**TASK:**
Using the article on Evergrande's debt problem, answer these short questions.
1. How long a read is the article marked as?
2. In which month did the writer cover Evergrande's potential collapse?
3. What rank does the article give Evergrande on the Global Fortune 500?

Evergrande's debt problem is back with a vengeance...

Harry Hamburg
Harry Hamburg
9 min read

Remember the October before last?

I hope so, or we have bigger things to worry about.

Well, that October I wrote about the potential collapse of Chinese property giant, Evergrande… and the impact it could have on all financial markets, including crypto.

From that piece:

Of all the many stories that sailed by this month, one of them was so big it threatened to disrupt the entire financial system with its wake.
(Can you tell I watched a lot of boats bobbing about on the med last week?)
And that story was the impending collapse of China’s second biggest property developer, Evergrande.
Three years ago Evergrande became the “most valuable real estate company in the world” and is ranked 122 on the Global Fortune 500, according to Wikipedia.
So what if some property developer in China goes bust? You might think. Why should we care?

**SOURCE MATERIAL:**
["Ga", 0.5, 0.5, 0.2138], ["Ga", 0.6667, 0.8333, 0.2138], ["Ga", 0.5, 0.0, 0.2138], ["Ga", 0.6667, 0.3333, 0.2138], ["Ga", 0.8333, 0.6667, 0.2138], ["Ga", 0.8333, 0.1667, 0.2138], ["N", 0.1667, 0.6667, 0.2269], ["N", 0.3333, 1.0, 0.2269], ["N", 0.1667, 0.1667, 0.2269], ["N", 0.3333, 0.5, 0.2269], ["N", 0.5, 0.8333, 0.2269], ["N", 0.5, 0.3333, 0.2269], ["N", 0.6667, 0.6667, 0.2269], ["N", 0.8333, 1.0, 0.2269], ["N", 0.6667, 0.1667, 0.2269], ["N", 0.8333, 0.5, 0.2269], ["N", 0.0, 0.8333, 0.2269], ["N", 1.0, 0.3333, 0.2269], ["H", 0.3333, 1.0, 0.2479], ["H", 0.1667, 0.1667, 0.2479], ["H", 0.3333, 0.5, 0.2479], ["H", 0.5, 0.8333, 0.2479], ["H", 0.6667, 0.6667, 0.2479], ["H", 0.6667, 0.1667, 0.2479], ["H", 0.8333, 0.5, 0.2479], ["H", 0.0, 0.8333, 0.2479], ["H", 1.0, 0.3333, 0.2479], ["O", 0.0097, 0.3033, 0.8346], ["Si", 0.1673, 0.4272, 0.7551], ["Si", 0.7664, 0.2384, 0.6347], ["O", 0.2936, 0.6411, 0.6131], ["Si", 0.159, 0.6446, 0.6265], ["Si", 0.9997, 0.503, 0.9301], ["O", 0.7122, 0.326, 0.6167], ["O", 0.9065, 0.3093, 0.6551], ["O", 0.1706, 0.9967, 0.8173], ["Si", 0.6804, 0.001, 0.9502], ["Zr", 0.8696, 0.9022, 0.8661], ["O", 0.2107, 0.2464, 0.8298], ["O", 0.6775, 0.8426, 0.9582], ["O", 0.5561, 0.6802, 0.6076], ["O", 0.2211, 0.9035, 0.8851], ["O", 0.9084, 0.4137, 0.7986], ["O", 0.1765, 0.3022, 0.7385], ["O", 0.8585, 0.7065, 0.6183], ["O", 0.5007, 0.4856, 0.9675], ["Si", 0.247, 0.7813, 0.9427], ["Si", 0.1692, 0.1543, 0.9509], ["O", 0.5348, 0.7907, 0.7918], ["Si", 0.2887, 0.1622, 0.8213], ["Si", 0.2628, 0.0911, 0.6416], ["O", 0.5449, 0.9865, 0.9648], ["O", 0.3167, 0.5686, 0.7644], ["O", 0.3197, 0.2543, 0.6497], ["O", 0.2259, 0.6271, 0.8775], ["O", 0.9665, 0.7902, 0.883], ["O", 0.9313, 0.4992, 0.8653], ["Zr", 0.7356, 0.9305, 0.8013], ["O", 0.3676, 0.2251, 0.7925], ["O", 0.1491, 0.7589, 0.8299], ["O", 0.0497, 0.0086, 0.9648], ["Si", 0.5068, 0.2575, 0.7755], ["O", 0.7262, 0.9309, 0.7119], ["Si", 0.0153, 0.2538, 0.6579], ["O", 0.0989, 0.6804, 0.9227], ["O", 0.8215, 0.126, 0.9628], ["O", 0.1685, 0.8494, 0.9605], ["Si", 0.9894, 0.9866, 0.6737], ["O", 0.223, 0.0727, 0.6091], ["O", 0.9439, 0.0847, 0.6567], ["O", 0.0844, 0.3441, 0.7825], ["Si", 0.8076, 0.3722, 0.8825], ["O", 0.82, 0.7052, 0.9593], ["O", 0.8021, 0.9173, 0.7654], ["Si", 0.6731, 0.0452, 0.8857], ["O", 0.3, 0.6967, 0.9608], ["O", 0.648, 0.1448, 0.6569], ["O", 0.087, 0.4765, 0.7345], ["O", 0.2443, 0.8788, 0.7798], ["O", 0.0982, 0.4472, 0.9178], ["O", 0.9754, 0.7338, 0.792], ["O", 0.9794, 0.492, 0.9624], ["Zr", 0.529, 0.8271, 0.6966], ["Si", 0.7371, 0.8395, 0.7366], ["O", 0.3328, 0.1978, 0.964], ["Si", 0.4912, 0.2818, 0.8724], ["O", 0.8424, 0.5161, 0.7407], ["O", 0.016, 0.5169, 0.6135], ["O", 0.6765, 0.0057, 0.9177], ["Si", 0.4049, 0.1849, 0.7194], ["Si", 0.3755, 0.9649, 0.7596], ["O", 0.782, 0.2121, 0.8814], ["O", 0.1278, 0.9967, 0.6601], ["O", 0.3862, 0.5186, 0.6492], ["Si", 0.9543, 0.2975, 0.8034], ["O", 0.4095, 0.1986, 0.8446], ["O", 0.3631, 0.908, 0.9243], ["O", 0.5651, 0.7284, 0.7409], ["Si", 0.1498, 0.2212, 0.7098], ["O", 0.4804, 0.4258, 0.876], ["Si", 0.1015, 0.2511, 0.8511], ["O", 0.1109, 0.3091, 0.6864], ["Si", 0.8128, 0.6772, 0.6503], ["Si", 0.2953, 0.3701, 0.6351], ["O", 0.7943, 0.1384, 0.6142], ["Si", 0.3824, 0.9927, 0.8952], ["Zr", 0.0519, 0.8826, 0.9205], ["O", 0.028, 0.0566, 0.7046], ["O", 0.4667, 0.3662, 0.9235], ["Zr", 0.8452, 0.5282, 0.7804], ["O", 0.85, 0.431, 0.9145], ["O", 0.0142, 0.0952, 0.8645], ["O", 0.51, 0.9933, 0.8783], ["O", 0.6075, 0.3123, 0.9639], ["O", 0.3875, 0.0611, 0.6481], ["O", 0.6591, 0.3501, 0.872], ["O", 0.8759, 0.822, 0.6704], ["Si", 0.217, 0.4956, 0.8938], ["O", 0.1566, 0.6183, 0.659], ["O", 0.5027, 0.1047, 0.7746], ["Zr", 0.0966, 0.6974, 0.8674], ["O", 0.3672, 0.5397, 0.9079], ["O", 0.1741, 0.7942, 0.6168], ["O", 0.6294, 0.6403, 0.9167], ["O", 0.129, 0.3185, 0.6328], ["O", 0.6435, 0.3904, 0.7879], ["O", 0.4882, 0.2945, 0.7439], ["Zr", 0.1579, 0.591, 0.6992], ["Si", 0.1302, 0.8425, 0.8041], ["O", 0.4291, 0.1576, 0.896], ["O", 0.3343, 0.0279, 0.733], ["O", 0.8614, 0.8747, 0.9185], ["O", 0.4218, 0.8505, 0.7504], ["O", 0.1568, 0.2861, 0.9608], ["O", 0.1617, 0.0909, 0.9203], ["O", 0.7173, 0.9502, 0.8682], ["O", 0.4606, 0.953, 0.6889], ["O", 0.8121, 0.7539, 0.728], ["O", 0.5571, 0.7896, 0.658], ["Si", 0.5021, 0.0928, 0.672], ["O", 0.1794, 0.3606, 0.8755], ["Si", 0.7396, 0.7565, 0.9383], ["Si", 0.4505, 0.7267, 0.7631], ["Si", 0.4873, 0.4989, 0.9057], ["O", 0.292, 0.2171, 0.7053], ["O", 0.8466, 0.5808, 0.6703], ["O", 0.511, 0.2051, 0.6945], ["Zr", 0.889, 0.6484, 0.7097], ["Si", 0.5342, 0.6558, 0.6412], ["O", 0.82, 0.8559, 0.8278], ["Si", 0.4878, 0.3451, 0.955], ["O", 0.3349, 0.3736, 0.6027], ["O", 0.6451, 0.6105, 0.6514], ["O", 0.3513, 0.6575, 0.7054], ["O", 0.0878, 0.7173, 0.7098], ["O", 0.8258, 0.1373, 0.8003]]}, "definitions": "The barrier for holes is the channel's valence edge less the insulator's, and that for electrons is the insulator's conduction edge less the channel's. By our own rule, the glass's valence edge passes over one filled level for every 20 anions, which in oxides usually puts it 0.2 to 0.7 eV under the highest, and with nitrogen can put it further. Its conduction edge passes over up to as many empty levels that are spread over fewer than ten atoms.", "run_times": ["r²SCAN and HSE06 on the channel's crystal (4 atoms): 11 s on 16 vCPUs (Intel Xeon).", "melt, quench and vibrations of the glass with PET-MAD, 6 runs (105 atoms): 2,096 to 2,919 s each on 4 vCPUs (AMD EPYC).", "r²SCAN relaxation of the glass in the DFT code, 6 runs (105 atoms): 147 to 298 s each on 16 vCPUs (AMD EPYC, Intel Xeon).", "levels of the glass in the DFT code, once with HSE06 and twice with dielectric-dependent PBE0, 6 runs (105 atoms): 172 to 448 s each on 16 vCPUs (AMD EPYC, Intel Xeon).", "melt and quench of the insulator on the channel with PET-MAD, 10 runs (297 atoms): 1,049 to 2,333 s each on 16 vCPUs (AMD EPYC, Intel Xeon).", "r²SCAN relaxation of the stack in the DFT code, 10 runs (387 atoms): 386 to 606 s each on 16 vCPUs (AMD EPYC, Intel Xeon)."]}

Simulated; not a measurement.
{"formula": "Na2GdTbO4", "space_group": "I-4m2", "property": "refractive index and optical absorption", "method": {"name": "r²SCAN by independent particles, moved to HSE06's gap, without excitons, local fields, phonons or spin–orbit coupling", "program": "our DFT code", "known_error": "We have no test on magnets or with 4f electrons held in the core, and in our tests on 54 other crystals with direct gaps over 1.2 eV, it missed the refractive index measured below the gap by 3% on average."}, "notes": ["In a magnet one shift for all transitions is crude, and those within an ion's own shell, which colour many such crystals, are missing. The 4f electrons of Tb are held in the core, so every transition from or to them is missing, and the real crystal can absorb light below these onsets. r²SCAN misplaces the f levels of Gd, so the transitions from or to them are unreliable.", "Spin–orbit coupling, which is left out, may lower the onsets.", "The remaining notes are on the crystal's structure and ground state.", "Tb is calculated as trivalent, with its 4f electrons held in the core, so their moment and levels are left out. Its PAW file is pslibrary's, regenerated with an added f projector that was set by agreement with VASP.", "Tb's filled 4f level can really lie above the anions' bands, and narrow the gap greatly.", "The gap in r²SCAN is usually too narrow, unless a real 4f level lies inside it.", "r²SCAN can choose the wrong magnetic order, or give one to a crystal that really has none."], "values": {"refractive_index_at_long_wavelengths": 1.85, "electronic_permittivity": 3.43, "refractive_index_at_589_nm": 1.88, "refractive_index_at_589_nm_by_polarisation": {"across c": 1.87, "along c": 1.91}, "birefringence_at_long_wavelengths": 0.033, "birefringence_at_589_nm": 0.034, "abbe_number": 39, "onset_of_direct_absorption_at_1_per_μm_eV": 5.6, "onset_above_band_gap_eV": 0.08, "onset_of_direct_absorption_at_10_per_μm_eV": 6.18, "direct_absorption_at_589_nm_per_μm": 0, "efficiency_of_an_ideal_solar_cell_0.5_μm_thick_by_direct_absorption_percent": 0.0}, "structure": {"cell": {"a": 4.631, "c": 10.413}, "sites": [["Na", "2a", 0, 0, 0], ["Na", "2c", 0, 0.5, 0.25], ["Gd", "2b", 0, 0, 0.5], ["Tb", "2d", 0, 0.5, 0.75], ["O", "4e", 0, 0, 0.2764], ["O", "4f", 0, 0.5, 0.5296]], "relaxed_in": "r²SCAN", "starting_structure": "a calculated one from the Open Quantum Materials Database"}, "ground_state": {"method": "r²SCAN", "program": "our DFT code", "energy_above_hull_meV_per_atom": 1, "magnetic_order_without_the_4f_moments_of_Tb": "antiferromagnetic"}, "notes_on_the_results": {"notes": ["Every transition is moved up by 0.98 eV, which makes the least direct gap 5.53 eV, as in HSE06. That is also its band gap, to within 0.02 eV.", "The transition across r²SCAN's least direct gap is allowed: its Kane energy 2|p|²/m is 2.26 eV, as a mean over polarisations (3.4 across c and 0.00 along c). That is summed over the 2 transitions within about 0.03 eV of the lowest. Another strong transition lies only 0.12 eV higher, and isn't counted.", "The polarisations' onsets lie close together: their spread, from where one reaches 1 per μm to where all do, is 0.08 eV.", "Up to 13 eV, the mean ε₂, smoothed by 0.1 eV, has peaks of 4.6 at 8.1 eV and 4.0 at 10.2 eV.", "The onsets share the error of HSE06's gap. In our tests on crystals other than halides to which it gave 4 to 6 eV, HSE06 missed 14 measured band gaps by 0.4 eV on average, nearly always too narrow, and 28 edges of absorption by as much, either way."]}, "run_times": {"this_property": ["Our DFT code, HSE06 single point with band energies (16 atoms, 3×3×3 k-mesh, bands at 7 k-points, spin-polarised): 2.8 min on 16 vCPUs (Intel Xeon).", "Our DFT code, r²SCAN single point with independent-particle optics (16 atoms, 216 k-points, 154 bands, k·p interpolation between the k-points, spin-polarised): 2.0 min on 16 vCPUs (Intel Xeon).", "Our DFT code, r²SCAN single point with independent-particle optics (16 atoms, 216 k-points, 1 k-point for the optics, 65 empty bands, spin-polarised): 54 s on 16 vCPUs (Intel Xeon).", "Together these used 91 vCPU-minutes."]}}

[-5.822, -3.386, 10.648], [-3.895, -6.615, 10.608], [-1.893, -3.34, 10.606], [0.018, -6.654, 10.686], [-3.85, -8.882, 11.156], [-3.867, -2.222, 11.168], [-0.003, -8.887, 11.407], [-0.004, -2.212, 11.449], [-1.945, -5.562, 11.366], [-5.778, -5.564, 11.581], [-3.759, -8.874, 13.698], [-3.932, -2.066, 13.712], [0.092, -9.021, 14.015], [-0.049, -2.269, 14.069], [-1.992, -5.472, 13.963], [-5.807, -5.592, 14.25], [-2.128, -9.991, 15.618], [-5.275, -9.945, 15.64], [-5.543, -2.951, 15.653], [-2.386, -3.124, 15.626], [-3.575, -7.026, 15.647], [-0.416, -6.922, 15.662], [-0.091, -4.39, 16.972], [-3.944, -4.57, 17.292], [-5.703, -1.092, 17.637], [-1.809, -1.003, 17.194], [-5.803, -7.753, 17.261], [-1.944, -7.938, 17.654], [-1.903, -5.589, 20.648], [-5.736, -5.542, 20.51], [-3.804, -2.385, 20.595], [0.024, -2.443, 20.664], [0.048, -8.936, 21.055], [-3.84, -8.979, 21.158], [0.134, -6.28, 22.426], [-3.926, -6.292, 22.434], [-1.974, -3.396, 22.497], [-5.648, -3.434, 22.489], [-3.726, -0.529, 22.536], [-0.085, -0.546, 22.54], [-1.88, -7.841, 23.788], [-5.759, -7.89, 23.892], [0.044, -4.393, 24.313], [-3.819, -4.445, 24.388], [-1.913, -1.277, 24.462], [-5.737, -1.226, 24.326]]}, "structure_relaxed_in_r2scan": {"lattice_angstrom": [[-7.693, 0.0, 0.0], [1.923, -9.993, 0.0], [3.719, -0.518, 42.314]], "species": ["Te", "Te", "Te", "Te", "Te", "Te", "Nb", "Nb", "Nb", "Nb", "Si", "Si", "Si", "Si", "Si", "Si", "Si", "Si", "Si", "Si", "Si", "Si", "Si", "Si", "Si", "Si", "Si", "Si", "Si", "Si", "Si", "Si", "Si", "Si", "Si", "Si", "Si", "Si", "Si", "Si", "Si", "Si", "Si", "Si", "Si", "Si", "Si", "Si", "Si", "Si", "Si", "Si", "Si", "Si", "Si", "Si", "Si", "Si", "Si", "Si", "Si", "Si", "Si", "Si", "Si", "Si", "Si", "Si", "Si", "Si", "Si", "Si", "Si", "Si", "Si", "Si", "Si", "Si", "Si", "Si", "Si", "Si", "Si", "Si", "Si", "Si", "Si", "Si", "Si", "Si", "Si", "Si", "Si", "Si", "Si", "Si", "Si", "Si", "Si", "Si", "Si", "Si", "Si", "Si", "Si", "Si", "Te", "Te", "Te", "Te", "Te", "Te", "Nb", "Nb", "Nb", "Nb", "Nb", "Nb", "Te", "Te", "Te", "Te", "Te", "Te", "Te", "Te", "Te", "Te", "Te", "Te", "Nb", "Nb", "Nb", "Nb", "Nb", "Nb", "Te", "Te", "Te", "Te", "Te", "Te"], "cartesian_positions_angstrom": [[-5.765, -5.71, -14.931], [-1.958, -5.872, -14.885], [-3.856, -2.12, -14.453], [-0.069, -2.38, -14.097], [0.413, -9.043, -13.924], [-4.264, -9.067, -13.936], [0.072, -6.426, -12.987], [-3.942, -6.405, -12.92], [-2.239, -3.815, -13.018], [-5.526, -3.736, -12.967], [-1.921, -7.7, -11.487], [-1.871, -1.035, -11.798], [-5.773, -0.991, -11.819], [-5.799, -7.716, -11.445], [-0.022, -4.412, -11.473], [-3.862, -4.532, -11.137], [0.014, -0.017, -10.737], [-3.823, 0.017, -10.847], [-0.067, -6.616, -10.44], [-3.818, -6.745, -10.38], [-1.897, -3.216, -10.565], [-5.798, -3.207, -10.541], [-7.691, -0.006, -8.35], [-1.916, -9.992, -8.417], [0.01, -6.677, -8.146], [-3.849, -6.707, -8.102], [-1.918, -3.315, -8.233], [-5.774, -3.294, -8.216], [-0.003, -8.932, -7.489], [-3.836, -8.954, -7.468], [-3.838, -2.174, -7.482], [-0.007, -2.188, -7.454], [-5.766, -5.531, -7.446], [-1.92, -5.543, -7.444], [0.0, -2.221, -5.104], [0.0, -8.883, -5.104], [-3.846, -2.221, -5.104], [-3.846, -8.883,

**RESULT FOR THIS TASK:**
1. 9 minutes
2. October (the October before last)
3. 122